So, here is a list of my kitchen essentials. The tools in my toolbox.

1. Pressure Cooker
2. Sharp knives
3. Cast Iron Skillet
4. Micro-Plane Zester
5. Cuisinart (food processor)
6. Blender
7. Olive Oil
8. Sea Salt
9. Hand Grater
10. Love

A pressure cooker is number one. I try to think about how I lived without one, and it boggles my mind. A pressure cooker has made it possible for me to keep the pace of cooking up so that I can remove canned food from my house. It has allowed me to cook things quicker. The thought of having vegetable soup or a pot of beans for dinner without spending 3 hours cooking has radically shifted my cooking perspective. I will go far as to say that I think pressure cookers are the green kitchen tool of the food revolution we are experiencing. A pressure cooker is essential to have if you are eating on a budget. If you are conscious of having to spend "too much time" in the kitchen. If you are trying simplify your life. If you are shifting to eating less meat. If you are increasing your fiber intake. I could go on....
There is a wonderful website: Miss Vickie that is dedicated to pressure cooking. Recipes, cooking times, pressure cooker reviews. I highly recommend browsing the site. Happy Cooking!

7 comments:

Anonymous said...

very eloquently worded jess. i love you :)

windycityvegan said...

Oh Jessica, this post just made my day. I am so glad you acknowledged that *you* are part of the food revolution. So many of us need to own that sentiment!

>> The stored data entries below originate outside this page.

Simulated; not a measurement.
{"formula": "Mg2ScNbO6", "space_group": "R3", "property": "electric field gradients and quadrupole couplings", "method": {"name": "r²SCAN", "program": "dft", "known_error": "In our tests on 74 crystals, 83 quadrupole couplings of various elements lay typically 10% from the measured ones, and within 25% four times in five, though small ones can be far off."}, "notes": ["The gradients are for atoms at rest. Vzz is the tensor's principal value of largest size. A coupling is the size of eQVzz/h, for the isotope's tabulated quadrupole moment Q (Stone, IAEA, INDC(NDS)-0833, 2021). A site's number counts its element's sites in the structure's order.", "The remaining notes are on the crystal's structure and ground state.", "In a wide-gap oxide of Ti, V, Nb, Ta, Mo or W, the gap in r²SCAN is typically 0 to 15% below the measured edge of absorption, by our tests."], "caution": "Some of these results are doubtful; see the notes after them.", "structure": {"cell": {"a": 5.201, "c": 14.048}, "sites": [["Mg", "3a", 0, 0, 0], ["Mg", "3a", 0, 0, 0.4969], ["Sc", "3a", 0, 0, 0.7118], ["Nb", "3a", 0, 0, 0.2074], ["O", "9b", 0.0324, 0.3447, 0.2696], ["O", "9b", 0.0401, 0.6702, 0.7735]], "relaxed_in": "r²SCAN", "starting_structure": "a calculated one from the Alexandria database"}, "values": {"sites": {"Mg1": {"Vzz_1e21_V_per_m2": 0.3, "asymmetry": 0.0, "isotope": "25Mg", "quadrupole_coupling_size_MHz": 1.43, "highest_NQR_line_MHz": 0.429}, "Mg2": {"Vzz_1e21_V_per_m2": 1.01, "asymmetry": 0.0, "isotope": "25Mg", "quadrupole_coupling_size_MHz": 4.85, "highest_NQR_line_MHz": 1.45}, "Sc": {"Vzz_1e21_V_per_m2": 2.18, "asymmetry": 0.0, "isotope": "45Sc", "quadrupole_coupling_size_MHz": 11.6, "highest_NQR_line_MHz": 2.49}, "Nb": {"Vzz_1e21_V_per_m2": 4.01, "asymmetry": 0.0, "Vzz_axis": "along c", "isotope": "93Nb", "quadrupole_coupling_size_MHz": 31.0, "highest_NQR_line_MHz": 5.17}, "O1": {"Vzz_1e21_V_per_m2": -1.89, "asymmetry": 0.45, "isotope": "17O", "quadrupole_coupling_size_MHz": 1.17, "highest_NQR_line_MHz": 0.339}, "O2": {"Vzz_1e21_V_per_m2": -1.96, "asymmetry": 0.95, "isotope": "17O", "quadrupole_coupling_size_MHz": 1.21, "highest_NQR_line_MHz": 0.323}}}, "ground_state": {"method": "r²SCAN", "program": "dft", "energy_above_hull_meV_per_atom": 21, "magnetic_order": "none"}, "notes_on_the_results": {"notes": ["By Löwdin's projections, Nb's d orbitals hold 3.05 electrons, and dxy + dx²−y² − (dxz + dyz)/2 − dz² is +0.02, with z along the axis of Vzz. These counts move charge from anions to cations, so they compare only between sites with like neighbours, and to about 0.03 electron. A positive imbalance makes Vzz more positive, but uneven p orbitals, which aren't counted, often outweigh it.", "Where the asymmetry is near 1, Vzz's sign and axis say little."]}, "run_times": {"this_property": ["r²SCAN single point with electric field gradients (10 atoms, 7×7×7 k-mesh): 9 s on 4 vCPUs (AMD EPYC).", "r²SCAN single point (10 atoms, 7×7×7 k-mesh): 17 s on 4 vCPUs (AMD EPYC).", "Together these used 1.7 vCPU-minutes."]}}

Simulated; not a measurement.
{"formula": "GdScO3", "space_group": "R-3", "property": "altermagnetism and spin splitting", "method": {"name": "r²SCAN", "program": "dft", "known_error": "Its classing of a given order agreed with a second analysis for all 137 antiferromagnets in our tests, so it is as sure as the calculated order and structure."}, "notes": ["The remaining notes are on the crystal's structure and ground state.", "The gap in r²SCAN is typically 20 to 30% too narrow, by our tests.", "r²SCAN can choose the wrong magnetic order, or give one to a crystal that really has none."], "structure": {"cell": {"a": 5.583, "c": 14.856}, "sites": [["Gd", "6c", 0, 0, 0.1352], ["Sc", "6c", 0, 0, 0.3509], ["O", "18f", 0.0266, 0.3072, 0.2539]], "relaxed_in": "r²SCAN", "starting_structure": "a calculated one from the Open Quantum Materials Database"}, "values": {"is_altermagnet": false, "largest_spin_moment_within_a_sphere_μB": 6.83}, "ground_state": {"method": "r²SCAN", "program": "dft", "energy_above_hull_meV_per_atom": 73, "magnetic_order": "antiferromagnetic"}, "notes_on_the_results": {"notes": ["In the calculated order, spins are opposed in all of the Gd–Gd pairs at 3.36 Å and in all at 4.02 Å. The real crystal's pattern can be another.", "It isn't an altermagnet, since an inversion takes one spin's atoms to the other's, which makes the two spins' bands the same at every k-point. None of the orders that were searched is one.", "The remaining notes are on the crystal's structure and ground state.", "The crystal lies 73 meV per atom above another structure of this formula, a measured one (COD 1539552) in space group Pnma."]}}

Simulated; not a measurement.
{"formula": "YCuSnTe3", "space_group": "P2_1/m", "property": "spin–orbit splittings at the band edges", "method": {"name": "r²SCAN with spin–orbit coupling", "program": "dft", "known_error": "In our tests on 11 semiconductors with no atom heavier than tellurium, r²SCAN's split-off energies were typically 5% under the measured ones (in Carrier and Wei, arXiv:cond-mat/0403409), while its gaps are usually too narrow, and its spin splittings have had only one test against measurement (Sakano et al., arXiv:1205.3005)."}, "notes": ["The bands, and so the gap, were made self-consistent with spin–orbit coupling, with no atom moved.", "The crystal has an inversion, which with time reversal keeps every level twofold, so no band's spins are split.", "Coordinates of k are in the reciprocal axes of the conventional cell.", "The remaining notes are on the crystal's structure and ground state.", "r²SCAN+rVV10 puts Cu's and Ag's filled d levels too high, so such a compound's gap is typically 0.6 to 1.1 eV too narrow, and can close."], "structure": {"cell": {"a": 8.991, "b": 4.229, "c": 9.496, "beta": 104.17}, "sites": [["Y", "2e", 0.1744, 0.25, 0.169], ["Cu", "2e", 0.5739, 0.25, 0.5733], ["Sn", "2e", 0.684, 0.25, 0.2384], ["Te", "2e", 0.0722, 0.25, 0.8327], ["Te", "2e", 0.2722, 0.25, 0.4954], ["Te", "2e", 0.5921, 0.25, 0.8628]], "relaxed_in": "r²SCAN+rVV10", "starting_structure": "a calculated one from the Alexandria database"}, "values": {"r²SCAN_gap_without_the_coupling_eV": 0.72, "r²SCAN_gap_with_the_coupling_eV": 0.64, "valence_top_at": "near k = (0.4, 0.06, −0.47)", "conduction_bottom_at": "zone-boundary point k = (0, 0.5, 0)", "valence_spin_splitting_meV": 0, "valence_spin_splitting_coefficient_α_eV_Å": 0, "conduction_spin_splitting_meV": 0, "conduction_spin_splitting_coefficient_α_eV_Å": 0}, "ground_state": {"method": "r²SCAN+rVV10", "program": "dft", "energy_above_hull_meV_per_atom": 63, "magnetic_order": "none"}, "notes_on_the_results": {"notes": ["Without the coupling, neither edge is a threefold level that lies clear of the other bands, so no split-off energy is given."]}, "run_times": {"this_property": ["r²SCAN single point, 2 runs (12 atoms): 8 s (24 k-points) and 24 s (120 k-points) on 4 vCPUs (Intel Xeon).", "r²SCAN single point with band energies, 2 runs (12 atoms, 72 k-points): 17 s (bands at 64 k-points) and 30 s (bands at 136 k-points) on 16 vCPUs (Intel Xeon).", "r²SCAN single point with band energies, 2 runs (12 atoms, 72 k-points, bands at 20 k-points): 22 to 26 s each on 4 vCPUs (Intel Xeon).", "r²SCAN+SOC single point with band energies (12 atoms, 48 k-points, with a search for the band edges over many further k-points): 39 s on 16 vCPUs (Intel Xeon).", "Together these used 28 vCPU-minutes."]}}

I agree with everything you said about pressure cooking - it is the number one thing I tell people I rely on to save time! It has also allowed me the freedom to experiment with sprouting legumes and grains; if I fall short on time and all my beans aren't quite sprouted yet, I can quickly pressure cook a different batch and leave my soaking ones alone.

Love. Such an integral part of the current food revolution, I believe. Right now, everything I do in the kitchen really centers around my daughter - teaching her basic techniques, teaching her not to be afraid to experiment, teaching her that whole foods are so good for her in a multitude of ways - so for the past few years, everything done in my kitchen is done with love.

Anonymous said...

i somehow missed this one. fabulous post...guess it's time for a pressure cooker! x

tracingterroir said...

I love using the off-grid term for nutrition. I'm a Holistic Nutrition major and like you, have shifted from bottles and labels and supplements like "natural health stores" will promote.
I much prefer and feel confident in the holistic choices of the origin of your food and how you have a hand in making it.
Thanks for sharing these thoughts.
-Camille

Ashley said...

wow, i have never even thought of looking into one, much less purchasing. so glad you brought this up!

Becky said...

The one tool missing in my kitchen! I'll have to give this some serious consideration, but first I'll check out that website...

Nancy said...

Well said! I'm getting more and more off the grid myself these days - here's to a food revolution :) And great compendium of essential kitchen tools (#10 especially). I know a pressure cooker would change my life but currently nowhere to put one in my tiny nyc kitchen - someday soon though!